:: TEXT EXCERPT ::
[Start of Attachment]

Last Saturday we went on a tour of the DMZ with the USO. Our tickets cost 92,400 won per person, but it was worth it. Our itinerary for the day was:

  • 5:30am – Left for the Dangjin bus terminal
  • 6:00am – Left for Seoul
  • 7:30am – Arrived at the Express Bus Terminal
  • 8:00am – Found the USO and then went to find breakfast
  • 8:30am – Checked in at the USO
  • 9:00 – 10:00am – Rode a bus to the 3rd Tunnel
Before touring the 3rd Tunnel our tour guide took us through a small museum about the area. Tourists cannot take bags into the 3rd tunnel or cameras, but they provide free lockers. We were given yellow hard hats to wear on our 450 meter descent. The tunnel was smaller than I was expecting. Two people could walk side by side through most of the tunnel. The ceiling was low, even I had to duck (with the helmet on I was probably 5’7″).   We walked single file to the 3rd barricade where we could look through a window to see the 2nd barricade, and then we turned around and exited the same way we came.
  •  11:00am – Left for the Dora Observatory
At the Dora Observatory our tour guide pointed out the only two villages in the DMZ and their flag poles. She told us that when the South Korean village built a new taller flag pole, the North Koreans built an even bigger pole. The tallest building in the North Korean village is mostly empty. It serves to entice South Koreans to defect to the north.
You can take pictures, but you have to stand behind the yellow line painted on the ground. I learned the reason for this is that there is a military base nearby and they don’t want anyone taking pictures of it.
  • 11:53am – Arrived at Dorasan Station
Dorasan Station is the last station before the DMZ. It was built as an international train station in hopes that one day the north will allow trains to pass through North Korea. If South Korea could do this, then it would only take 10 days to ship products to/from Europe instead of 30 days by sea. We bought post cards and had them stamped at the station.

[End of Attachment]

:: TASK ::
According to the DMZ tour account, what color were the hard hats given to the visitors for their descent into the 3rd Tunnel?

:: RECORDS SHOWN ::
[Start of Attachment]

Benchmark for Er2Ti3Si4 (P41212)

Volume. Calculations give 17.55 Å³/atom with r2SCAN. In the lab it is 17.21 Å³/atom (diffraction).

Benchmark for Pt(NH3)2Cl2 (P4/mnc)

Volume. Experiment gives 11.83 Å³/atom (293 K, diffraction). Calculations give 11.51 Å³/atom with r²SCAN+rVV10.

Comparing methods with experiment: lattice constant a

### alpha-AlF3 (R-3c)
| source | value | notes |
|---|---|---|
| DFT-PBEsol | 4.946 Å | calculated |
| DFT-HSE06 | 4.992 Å | calculated |
| DFT-r2SCAN | 4.874 Å | calculated |
| DFT-PBE | 5.053 Å | calculated |
| experiment | 4.92 Å | hexagonal |
| experiment | 4.925 Å | diffraction |
| experiment | 4.925 Å | VF3 type |
| experiment | 4.931 Å | powder X-ray diffraction |

### W2B (I4/mcm)
| source | value | notes |
|---|---|---|
| DFT-PBEsol | 5.538 Å | calculated |
| DFT-PBE | 5.581 Å | calculated |
| DFT-r2SCAN | 5.562 Å | calculated |
| DFT (LDA) | 5.497 Å | calculated |
| experiment | 5.564 Å | tabulated value quoted from Samsonov et al. |
| experiment | 5.57 Å | C16 |
| experiment | 5.56 Å | tI12 |

### Ca3Cu2O4Cl2 (I4/mmm)
| source | value | notes |
|---|---|---|
| r2SCAN+D3(BJ) | 3.837 Å | calculated |
| DFT-r2SCAN | 3.836 Å | calculated |
| DFT-PBE | 3.876 Å | calculated |
| experiment | 3.861 Å | powder |

### Lu (P63/mmc)
| source | value | notes |
|---|---|---|
| LAK | 3.52 Å | calculated |
| DFT-r2SCAN | 3.505 Å | calculated |
| DFT-PBE | 3.507 Å | calculated |
| PBE0 | 3.521 Å | calculated |
| DFT-HSE06 | 3.527 Å | calculated |
| experiment | 3.505 Å | hcp, 297 K |
| experiment | 3.505 Å | - |
| experiment | 3.51 Å | hexagonal |
| experiment | 3.5 Å | cph |

### TbCo4B4 (P42/nmc)
| source | value | notes |
|---|---|---|
| DFT-PBE | 5.008 Å | calculated |
| experiment | 5.038 Å | 298 K |

### fluorite-type ScH2 (Fm-3m)
| source | value | notes |
|---|---|---|
| DFT-PBE | 4.778 Å | calculated |
| DFT-r2SCAN | 4.771 Å | calculated |
| DFT-PBEsol | 4.728 Å | calculated |
| experiment | 4.78 Å | fluorite |
| experiment | 4.783 Å | fluorite type |
| experiment | 4.783 Å | diffraction |

### NiSe2 (Pa-3)
| source | value | notes |
|---|---|---|
| r2SCAN+rVV10 | 5.887 Å | calculated |
| DFT (LDA) | 5.778 Å | calculated |
| DFT-PBEsol | 5.832 Å | calculated |
| experiment | 5.96 Å | pyrite |
| experiment | 5.96 Å | powder |
| experiment | 5.961 Å | diffraction |

### KLiS (P4/nmm)
| source | value | notes |
|---|---|---|
| DFT-PBEsol | 4.272 Å | calculated |
| DFT-HSE06 | 4.307 Å | calculated |
| experiment | 4.318 Å | anti-PbFCl |
| experiment | 4.318 Å | X-ray diffraction |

HfGeTe (P4/nmm): calculated and measured properties

Lattice constant c: lab: 8.5 Å (tetragonal) | calculated: GGA-PBEsol 8.443 Å
Lattice constant a: lab: 3.87 Å | calculated: GGA-PBEsol 3.838 Å
Density: lab: 9.88 g/cm³ (tetragonal, X-ray density) | calculated: r2SCAN meta-GGA 8.86 g/cm³; rev-vdW-DF2 9.86 g/cm³; r2SCAN+D4 9.03 g/cm³; GGA-PBEsol 10.11 g/cm³; r2SCAN+rVV10 9.91 g/cm³; GGA-PBE 9.68 g/cm³; vdW-DF-cx 10.04 g/cm³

Volume: calculated and measured

Ca3Ga2Si3O12 garnet
- calculated, DFT (r2SCAN): 10.75 Å³/atom
- calculated, hybrid DFT (HSE06): 10.78 Å³/atom
- calculated, r2SCAN+rVV10: 10.67 Å³/atom
- experiment: 10.85 Å³/atom (diffraction)

MnNb3O6 (Immm)
- calculated, DFT (r2SCAN): 11.79 Å³/atom
- calculated, r2SCAN+U: 11.83 Å³/atom
- calculated, DFT-PBE: 11.94 Å³/atom
- experiment: 11.77 Å³/atom (298 K, diffraction)

Na2SrGeS4 (R3c)
- calculated, SCAN: 23.01 Å³/atom
- calculated, hybrid DFT (HSE06): 23.65 Å³/atom
- calculated, RPBE: 25.47 Å³/atom
- calculated, DFT (r2SCAN): 23.42 Å³/atom
- calculated, PBE+D3: 22.61 Å³/atom
- calculated, rev-vdW-DF2: 23.17 Å³/atom
- calculated, PBE0: 23.6 Å³/atom
- calculated, BLYP: 25.43 Å³/atom
- experiment: 23.15 Å³/atom (296 K, diffraction)

half-Heusler TiPtSn (F-43m)
- calculated, r2SCAN+D3: 19.47 Å³/atom
- calculated, DFT (r2SCAN): 19.76 Å³/atom
- calculated, hybrid DFT (HSE06): 19.54 Å³/atom
- calculated, AM05: 19.37 Å³/atom
- calculated, DFT-PBE: 20.13 Å³/atom
- calculated, DFT (LDA): 18.98 Å³/atom
- calculated, vdW-DF2: 21.73 Å³/atom
- calculated, DFT-PBEsol: 19.43 Å³/atom
- experiment: 19.48 Å³/atom (diffraction)

RbTbSe2 (R-3m)
- calculated, AM05: 30.32 Å³/atom
- calculated, hybrid DFT (HSE06): 30.95 Å³/atom
- calculated, DFT (LDA): 28.6 Å³/atom
- calculated, PBE0: 30.86 Å³/atom
- calculated, DFT-PBEsol: 29.78 Å³/atom
- calculated, rVV10: 31.3 Å³/atom
- calculated, DFT-PBE: 31.4 Å³/atom
- calculated, DFT (r2SCAN): 30.86 Å³/atom
- experiment: 30.37 Å³/atom (153 K, diffraction)

K2SrTh2Mo6O24 (P-1)
- calculated, DFT (r2SCAN): 14.28 Å³/atom
- calculated, hybrid DFT (HSE06): 14.28 Å³/atom
- experiment: 14.57 Å³/atom (293 K, diffraction)

La5Bi3Br (P63/mcm)
- calculated, r2SCAN+rVV10: 31.33 Å³/atom
- calculated, DFT-PBE: 31.96 Å³/atom
- calculated, DFT (r2SCAN): 31.89 Å³/atom
- experiment: 31.03 Å³/atom (diffraction)

C6H6Cl2N2Pt (P21/c)
- calculated, r2SCAN+rVV10: 11.78 Å³/atom
- experiment: 12.42 Å³/atom (293 K, diffraction)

Volume, by material and method

### K2Na2Eu4Ta2O13 (C2/c)
| source | value | notes |
|---|---|---|
| r2SCAN | 14.87 Å³/atom | calculated |
| expt. | 14.89 Å³/atom | 294 K, diffraction |

### BiU2N2 (I4/mmm)
| source | value | notes |
|---|---|---|
| r2SCAN | 19.53 Å³/atom | calculated |
| PBE | 19.2 Å³/atom | calculated |
| MACE-MPA-0 (machine-learned potential) | 19.01 Å³/atom | calculated |
| r²SCAN+rVV10 | 19.17 Å³/atom | calculated |
| PBEsol | 18.29 Å³/atom | calculated |
| expt. | 19.37 Å³/atom | diffraction |

### Sc3RuC4 (Immm)
| source | value | notes |
|---|---|---|
| PBEsol | 11.23 Å³/atom | calculated |
| PBE | 11.58 Å³/atom | calculated |
| r²SCAN+rVV10 | 11.43 Å³/atom | calculated |
| LDA | 10.99 Å³/atom | calculated |
| r2SCAN | 11.5 Å³/atom | calculated |
| expt. | 11.51 Å³/atom | 293 K, diffraction |

### Co3(BO3)2 (Pnnm)
| source | value | notes |
|---|---|---|
| r²SCAN+U | 9.54 Å³/atom | calculated |
| r²SCAN+U+rVV10 | 9.45 Å³/atom | calculated |
| r2SCAN | 9.41 Å³/atom | calculated |
| HSE06 | 9.51 Å³/atom | calculated |
| expt. | 9.49 Å³/atom | diffraction |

Benchmark for C2H7NS (Cc)

### Volume
| source | value | notes |
|---|---|---|
| HSE06+D3 | 9.386 Å³/atom | calculated |
| PET-OMat-S+D3(BJ) (machine-learned potential) | 9.31 Å³/atom | calculated |
| rVV10 | 9.374 Å³/atom | calculated |
| r²SCAN+D3(BJ) | 9.329 Å³/atom | calculated |
| r²SCAN+rVV10 | 9.318 Å³/atom | calculated |
| experiment | 9.54 Å³/atom | 193 K, diffraction |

How well do first-principles methods describe SrGa2As2 (P2/m)?

### Density
| source | value | notes |
|---|---|---|
| r²SCAN+rVV10 | 5.2 g/cm³ | calculated |
| r2SCAN meta-GGA | 5.13 g/cm³ | calculated |
| HSE06 hybrid DFT | 5.11 g/cm³ | calculated |
| measured | 5.175 g/cm³ | monoclinic, 200 K, X-ray density |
Band gap: theory against experiment

Ag2Bi2Al2S3Cl8 (P-62c). Calculations give 2.14 eV with r2SCAN+rVV10 and 2.82 eV with HSE06 hybrid DFT. Measurements give 2.2 eV (powder, diffuse reflectance).

NpPt3 (P63/mmc). Calculations give 0.00 eV with r2SCAN meta-GGA. Measurements give 0 eV (TiNi3 type, metallic, no gap).

BaOs4P12 (Im-3). Calculations give 0.00 eV with DFT (PBE). In the lab it is 0 eV (filled skutterudite, a metal, no gap).

Ba2BiFeS5 (Pnma). Calculations give 3.00 eV with PBE0, 0.91 eV with RPBE and 0.65 eV with DFT (PBEsol). In the lab it is 1.28 eV (orthorhombic Pnma, powder, UV-vis-NIR absorption).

Benchmark for Mn3InN (Pm-3m)

Net moment. Calculations give 0.66 μB/atom with revPBE, 1.915 μB/atom with hybrid DFT (HSE06), 0.699 μB/atom with DFT (PBE), 1.937 μB/atom with SCAN, 0.636 μB/atom with DFT (PBEsol) and 0.656 μB/atom with AM05. In the lab it is 0.618 μB (saturation moment per atom, perovskite, ferromagnetic, per Mn atom).

Lattice constant a. Calculations give 3.821 Å with DFT (PBEsol). In the lab it is 4.021 Å (cubic, 298 K).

BaSnO3 (Pm-3m): calculated and measured properties

### Lattice thermal conductivity at 300 K
| source | value | notes |
|---|---|---|
| Boltzmann equation in PET-MAD, on a structure that the potential relaxed and DFT didn't, by the Boltzmann equation in a learned potential | 8.98 W/(m K) | calculated |
| lab | 13.2 W/(m K) | thermal conductivity, single crystal, 300 K, 3-omega |
| lab | 9.7 W/(m K) | thermal conductivity, cubic, ceramic, 298 K, about 95% dense, laser flash |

NiPtF6 (R-3): calculated and measured properties

Curie temperature: experiment: 8 K | calculated: r2SCAN+U 11 K; HSE06 fit to orders, Monte Carlo, by the fit to orders in HSE06 7 K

Mg2PN3 (Cmc21): theory against experiment

Band gap
- expt.: 5.3 eV (powder, N K-edge X-ray emission and absorption spectroscopy)
- expt.: 5.0 eV (powder, diffuse reflectance)
- calculated, mBJ: 5.27 eV
- calculated, SCAN: 4.31 eV
- calculated, DFT-r2SCAN: 4.30 eV
- calculated, DFT-PBE: 3.54 eV
- calculated, r²SCAN+rVV10: 4.28 eV
- calculated, SOGGA11-X: 7.23 eV
- calculated, RS-DDH: 5.75 eV
- calculated, sX-LDA: 4.56 eV
- calculated, DFT-PBEsol: 3.62 eV
- calculated, WC: 3.69 eV
- calculated, DFT (LDA): 3.70 eV
- calculated, evGW0: 6.03 eV
- calculated, MS-B86bl: 3.95 eV
- calculated, rMGGAC: 4.67 eV

Volume
- expt.: 10.87 Å³/atom (diffraction)
- calculated, DFT (LDA): 10.57 Å³/atom
- calculated, PBEsol+D3(BJ): 10.78 Å³/atom
- calculated, PET-MAD-S 1.6+D3(BJ) (machine-learned potential): 10.64 Å³/atom
- calculated, DFT-r2SCAN: 10.78 Å³/atom
- calculated, PET-OMat-S+D3(BJ) (machine-learned potential): 10.72 Å³/atom
- calculated, MACE-MPA-0 (machine-learned potential): 11.05 Å³/atom
- calculated, DFT-PBEsol: 10.81 Å³/atom
- calculated, r²SCAN+D3(BJ): 10.64 Å³/atom
- calculated, vdW-DF3-opt1: 10.87 Å³/atom
- calculated, DFT-HSE06: 10.7 Å³/atom
- calculated, DFT-PBE: 11.07 Å³/atom
- calculated, rev-vdW-DF2: 10.89 Å³/atom
- calculated, PBE0: 10.7 Å³/atom
- calculated, PET-OMat-S (machine-learned potential): 11.05 Å³/atom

How well do first-principles methods describe NdOs4Sb12 (Im-3)?

Debye temperature
- calculated, r²SCAN: 287 K
- experiment: 255 K (filled skutterudite, single crystal, calorimetric, from fit with added Einstein term for Nd, specific heat)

How well do first-principles methods describe RhB (P63/mmc)?

Lattice constant c
- calculated, PBEsol: 4.085 Å
- calculated, r2SCAN: 4.13 Å
- expt.: 4.224 Å (hexagonal)

Lattice constant a
- calculated, PBEsol: 3.363 Å
- calculated, r2SCAN: 3.364 Å
- expt.: 3.309 Å (hexagonal)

Tb2PtAl6Si4 (R-3m): calculated and measured properties

Volume. Calculations give 19.67 Å³/atom with DFT (PBE) and 19.48 Å³/atom with DFT (r2SCAN). Measurements give 19.55 Å³/atom (293 K, diffraction).

Lattice constant c. Calculations give 50.38 Å with DFT (PBEsol). Experiment gives 50.993 Å (293 K, diffraction).

Lattice constant a. Calculations give 4.129 Å with DFT (PBEsol). In the lab it is 4.155 Å (293 K, diffraction).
How well do first-principles methods describe HoBi2O4Br (P4/mmm)?

### Volume
| source | value | notes |
|---|---|---|
| r2SCAN meta-GGA | 17.28 Å³/atom | calculated |
| GGA-PBE | 17.83 Å³/atom | calculated |
| r2SCAN+rVV10 | 17.02 Å³/atom | calculated |
| measured | 17.10 Å³/atom | diffraction |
YCd3 (Fm-3m): theory against experiment

Lattice constant a
- expt.: 7.412 Å (diffraction)
- calculated, DFT-PBE: 7.195 Å
- calculated, DFT-r2SCAN: 7.131 Å
- calculated, DFT-PBEsol: 7.047 Å

Volume
- expt.: 25.45 Å³/atom (diffraction)
- calculated, DFT-r2SCAN: 22.66 Å³/atom
- calculated, optB88-vdW: 23.44 Å³/atom
- calculated, r2SCAN+rVV10: 22.3 Å³/atom
- calculated, PET-OMat-S (machine-learned potential): 23.28 Å³/atom
- calculated, rev-vdW-DF2: 22.88 Å³/atom
- calculated, DFT-HSE06: 23.02 Å³/atom
- calculated, DFT-PBEsol: 21.87 Å³/atom
- calculated, DFT (LDA): 20.87 Å³/atom
- calculated, PW91: 23.22 Å³/atom
- calculated, HISS: 22.89 Å³/atom
- calculated, DFT-PBE: 23.28 Å³/atom
- calculated, PET-OMAD-S (machine-learned potential): 21.87 Å³/atom
- calculated, WC: 21.79 Å³/atom
- calculated, SevenNet-0 (machine-learned potential): 23.34 Å³/atom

Mg(ClO4)2 (P21/c): theory against experiment

Volume
- calculated, r2SCAN+rVV10: 12.46 Å³/atom
- calculated, r2SCAN: 12.86 Å³/atom
- expt.: 12.82 Å³/atom (296 K, diffraction)

Formation energy
- calculated, r2SCAN: -0.528 eV/atom
- calculated, r2SCAN+rVV10: -0.592 eV/atom
- expt.: -588.3 kJ/mol, or -0.5543 eV/atom (formation enthalpy, 298 K)

Density
- calculated, r2SCAN: 2.62 g/cm³
- calculated, r2SCAN+rVV10: 2.7 g/cm³
- expt.: 2.6 g/cm³ (given as specific gravity)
Benchmark for Fe2TiO5 (Cmcm)

Formation energy
- calculated, PBE+U: -2.359 eV/atom
- calculated, DFT-PBE: -1.899 eV/atom
- calculated, hybrid DFT (HSE06): -2.286 eV/atom
- calculated, DFT (r2SCAN): -2.266 eV/atom
- calculated, r2SCAN+U+rVV10: -2.271 eV/atom
- calculated, r2SCAN+U: -2.274 eV/atom
- experiment: -1753.5 kJ/mol, or -2.2717 eV/atom (formation enthalpy, pseudobrookite, 298 K)

Volume
- calculated, rigid-ion Morse (force field): 11.05 Å³/atom
- calculated, r2SCAN+U: 11.46 Å³/atom
- calculated, PBE+U: 11.78 Å³/atom
- calculated, r2SCAN+U+rVV10: 11.38 Å³/atom
- calculated, DFT-PBE: 11.57 Å³/atom
- calculated, CHGNet 0.3.0 (machine-learned potential): 11.83 Å³/atom
- calculated, hybrid DFT (HSE06): 11.33 Å³/atom
- calculated, DFT (r2SCAN): 11.34 Å³/atom
- calculated, DFT-PBEsol: 11.25 Å³/atom
- experiment: 11.32 Å³/atom (diffraction)

Density
- calculated, r2SCAN+U: 4.34 g/cm³
- calculated, DFT-PBE: 4.3 g/cm³
- calculated, DFT-PBEsol: 4.42 g/cm³
- calculated, DFT (r2SCAN): 4.39 g/cm³
- calculated, r2SCAN+U+rVV10: 4.37 g/cm³
- calculated, hybrid DFT (HSE06): 4.39 g/cm³
- experiment: 4.39 g/cm³ (pseudobrookite, mineral specific gravity)
- experiment: 4.406 g/cm³ (pseudobrookite, X-ray)

Band gap
- calculated, r2SCANh: 3.04 eV
- calculated, GW (G₀W₀@r2SCAN): 2.85 eV
- calculated, DFT (r2SCAN): 1.67 eV
- calculated, r2SCAN+U: 2.59 eV
- calculated, hybrid DFT (HSE06): 3.54 eV
- calculated, PBE+U: 2.20 eV
- calculated, DFT-PBE: 0.70 eV
- calculated, r2SCAN+U+rVV10: 2.59 eV
- experiment: 2.3 eV (pseudobrookite)
- experiment: 2.2 eV (n-type)
- experiment: 2.18 eV
- experiment: 2.1 eV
Benchmark for Be5Pd (F-43m)

Lattice constant a: calculated: DFT-PBEsol 5.953 Å; DFT-PBE 5.984 Å; DFT-r2SCAN 5.975 Å | lab: 5.98 Å (C15, ordered); 5.982 Å (C15b, ordered)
Benchmark for BaAu2O4 (I41/a)

Lattice constant c: lab: 10.251 Å (diffraction) | calculated: GGA-PBE 10.35 Å; r²SCAN 10.27 Å; LDA 10.2 Å
Volume: lab: 15.14 Å³/atom (diffraction) | calculated: rev-vdW-DF2 15.37 Å³/atom; GGA-PBEsol 15.06 Å³/atom; BEEF-vdW 16.08 Å³/atom; r²SCAN 15.37 Å³/atom; MACE-MPA-0 (machine-learned potential) 16.05 Å³/atom; r2SCAN+D3(BJ)-ATM 15.24 Å³/atom; PET-OMAD-S+D3(BJ) (machine-learned potential) 14.65 Å³/atom; B3LYP 15.94 Å³/atom; WC 15.13 Å³/atom; HSE 15.3 Å³/atom; r2SCANh 15.24 Å³/atom; r2SCAN+D3(BJ) 15.17 Å³/atom; PW91 15.73 Å³/atom; GGA-PBE 15.83 Å³/atom
Lattice constant a: lab: 6.43 Å (diffraction) | calculated: LDA 6.355 Å; GGA-PBE 6.574 Å; r²SCAN 6.473 Å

Benchmark for K4GeO4 (P21/c)

Volume. Calculations give 18.47 Å³/atom with r2SCAN meta-GGA. Experiment gives 18.23 Å³/atom (diffraction).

How well do first-principles methods describe NaLi3SiO4 (I41/a)?

Volume
- calculated, r²SCAN: 10.05 Å³/atom
- experiment: 10.20 Å³/atom (293 K, diffraction)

How well do first-principles methods describe Mg3Ni20P6 (Fm-3m)?

### Lattice constant a
| source | value | notes |
|---|---|---|
| measured | 11.113 Å | C6Cr23 type |
| GGA-PBE | 11.09 Å | calculated |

RbMnBr3 (P63/mmc): calculated and measured properties

Density
- experiment: 4 g/cm³ (CsNiCl3 type, X-ray diffraction)
- calculated, PBE: 3.817 g/cm³
- calculated, r2SCAN: 4.01 g/cm³
- calculated, r2SCAN+U: 3.93 g/cm³
- calculated, r2SCAN+rVV10: 4.18 g/cm³
- calculated, r2SCAN+U+rVV10: 4.1 g/cm³

Lattice constant a
- experiment: 7.56 Å (diffraction)
- experiment: 7.462 Å (diffraction)
- calculated, PBE: 7.634 Å

Volume
- experiment: 31.43 Å³/atom (diffraction)
- calculated, r2SCAN: 31.51 Å³/atom
- calculated, r2SCAN+U+rVV10: 30.57 Å³/atom
- calculated, r2SCAN+rVV10: 30.2 Å³/atom
- calculated, PBE: 33.08 Å³/atom
- calculated, PET-OMat-S (machine-learned potential): 33.25 Å³/atom
- calculated, r2SCAN+U: 32.13 Å³/atom

Lattice constant c
- experiment: 6.35 Å (diffraction)
- calculated, PBE: 6.554 Å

How well do first-principles methods describe Pr3Si2O7Cl3 (P21)?

Volume: calculated: r2SCAN+rVV10 15.85 Å³/atom; DFT (r2SCAN) 16.06 Å³/atom | measured: 15.72 Å³/atom (diffraction)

How well do first-principles methods describe Sc6FeSb2 (P-62m)?

Lattice constant c: calculated: DFT-PBEsol 3.839 Å | lab: 3.937 Å (diffraction)
Lattice constant a: calculated: DFT-PBEsol 7.561 Å | lab: 7.587 Å (diffraction)
Volume: calculated: SCAN 21.67 Å³/atom; DFT-PBEsol 21.08 Å³/atom; WC 21.25 Å³/atom; DFT-PBE 21.95 Å³/atom; DFT-r2SCAN 22.2 Å³/atom; PET-OMAD-S (machine-learned potential) 21.05 Å³/atom; MACE-MPA-0 (machine-learned potential) 22.04 Å³/atom | lab: 21.81 Å³/atom (diffraction)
Benchmark for SnP2O3Cl8 (P-1)

### Density
| source | value | notes |
|---|---|---|
| r2SCAN+rVV10 | 2.63 g/cm³ | calculated |
| lab | 2.52 g/cm³ | single crystal, X-ray density, X-ray diffraction |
Benchmark for orthoferrite TmFeO3

Longitudinal speed of sound: calculated: r2SCAN+U 6.27 km/s | expt.: 6.2 km/s (from domain-wall velocity anomaly)
Density: calculated: HSE06 8.3 g/cm³; r²SCAN 8.32 g/cm³; r2SCAN+U+rVV10 8.34 g/cm³; r2SCAN+U 8.27 g/cm³ | expt.: 8.15 g/cm³ (orthorhombic perovskite); 8.155 g/cm³ (single crystal, X-ray density, X-ray diffraction)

RbAuF6 (R-3): calculated and measured properties

Lattice constant a
- calculated, r2SCAN: 7.623 Å
- calculated, HSE06: 7.799 Å
- measured: 7.638 Å (powder X-ray diffraction)

Lattice constant c
- calculated, r2SCAN: 7.559 Å
- calculated, HSE06: 7.743 Å
- measured: 7.608 Å (powder X-ray diffraction)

How well do first-principles methods describe W10O29 (P2/m)?

Formation energy
- calculated, RPBE: -2.029 eV/atom
- calculated, r2SCAN: -2.309 eV/atom
- calculated, PBE0: -2.112 eV/atom
- calculated, LDA: -2.475 eV/atom
- calculated, vdW-DF-cx: -2.206 eV/atom
- calculated, HSE06+D3: -2.024 eV/atom
- calculated, HSE06, corrected for spin-orbit coupling: -2.098 eV/atom
- calculated, HSE06: -2.111 eV/atom
- calculated, BEEF-vdW: -2.143 eV/atom
- calculated, r2SCAN+U: -2.184 eV/atom
- calculated, PBEsol: -2.215 eV/atom
- calculated, r2SCAN+D4: -2.329 eV/atom
- calculated, LAK: -2.395 eV/atom
- calculated, PET-OMATPES (a learned potential that was trained on r2SCAN), at its own relaxed structure and not DFT's: -2.248 eV/atom
- lab: -16200 kJ/mol for W20O58, or -2.15 eV/atom (formation enthalpy, monoclinic)

Density
- calculated, r2SCAN+U+rVV10: 7.13 g/cm³
- calculated, r2SCAN+U: 7.08 g/cm³
- calculated, r2SCAN: 7.1 g/cm³
- lab: 7.16 g/cm³ (monoclinic, X-ray density)

Volume
- calculated, HSE06: 13.69 Å³/atom
- calculated, PBEsol: 13.8 Å³/atom
- calculated, LDA: 13.52 Å³/atom
- calculated, HSE06+D3: 13.52 Å³/atom
- calculated, vdW-DF3-opt2: 13.94 Å³/atom
- calculated, PBE0: 13.69 Å³/atom
- calculated, r2SCAN+rVV10: 13.73 Å³/atom
- calculated, PBE: 14.15 Å³/atom
- calculated, vdW-DF-cx: 13.89 Å³/atom
- calculated, PET-OMat-S (machine-learned potential): 14.43 Å³/atom
- calculated, r2SCAN: 13.82 Å³/atom
- calculated, optB86b-vdW: 13.96 Å³/atom
- calculated, BLYP: 14.5 Å³/atom
- calculated, MS2: 13.81 Å³/atom
- lab: 13.67 Å³/atom (diffraction)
Benchmark for β-FeP4 (C2/c)

### Volume
| source | value | notes |
|---|---|---|
| r²SCAN | 14.48 Å³/atom | calculated |
| PET-OMat-S (machine-learned potential) | 14.51 Å³/atom | calculated |
| SevenNet-0 (machine-learned potential) | 14.67 Å³/atom | calculated |
| PBEsol | 14.19 Å³/atom | calculated |
| PBE | 14.65 Å³/atom | calculated |
| expt. | 14.55 Å³/atom | diffraction |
perovskite TmCoO3: theory against experiment

Volume
- expt.: 10.13 Å³/atom (diffraction)
- calculated, PBE+U: 10.2 Å³/atom
- calculated, r²SCAN+U: 9.94 Å³/atom
- calculated, DFT-PBE: 10.2 Å³/atom
- calculated, r²SCAN+rVV10: 9.81 Å³/atom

[End of Attachment]

:: TASK OUTPUT ::
Yellow.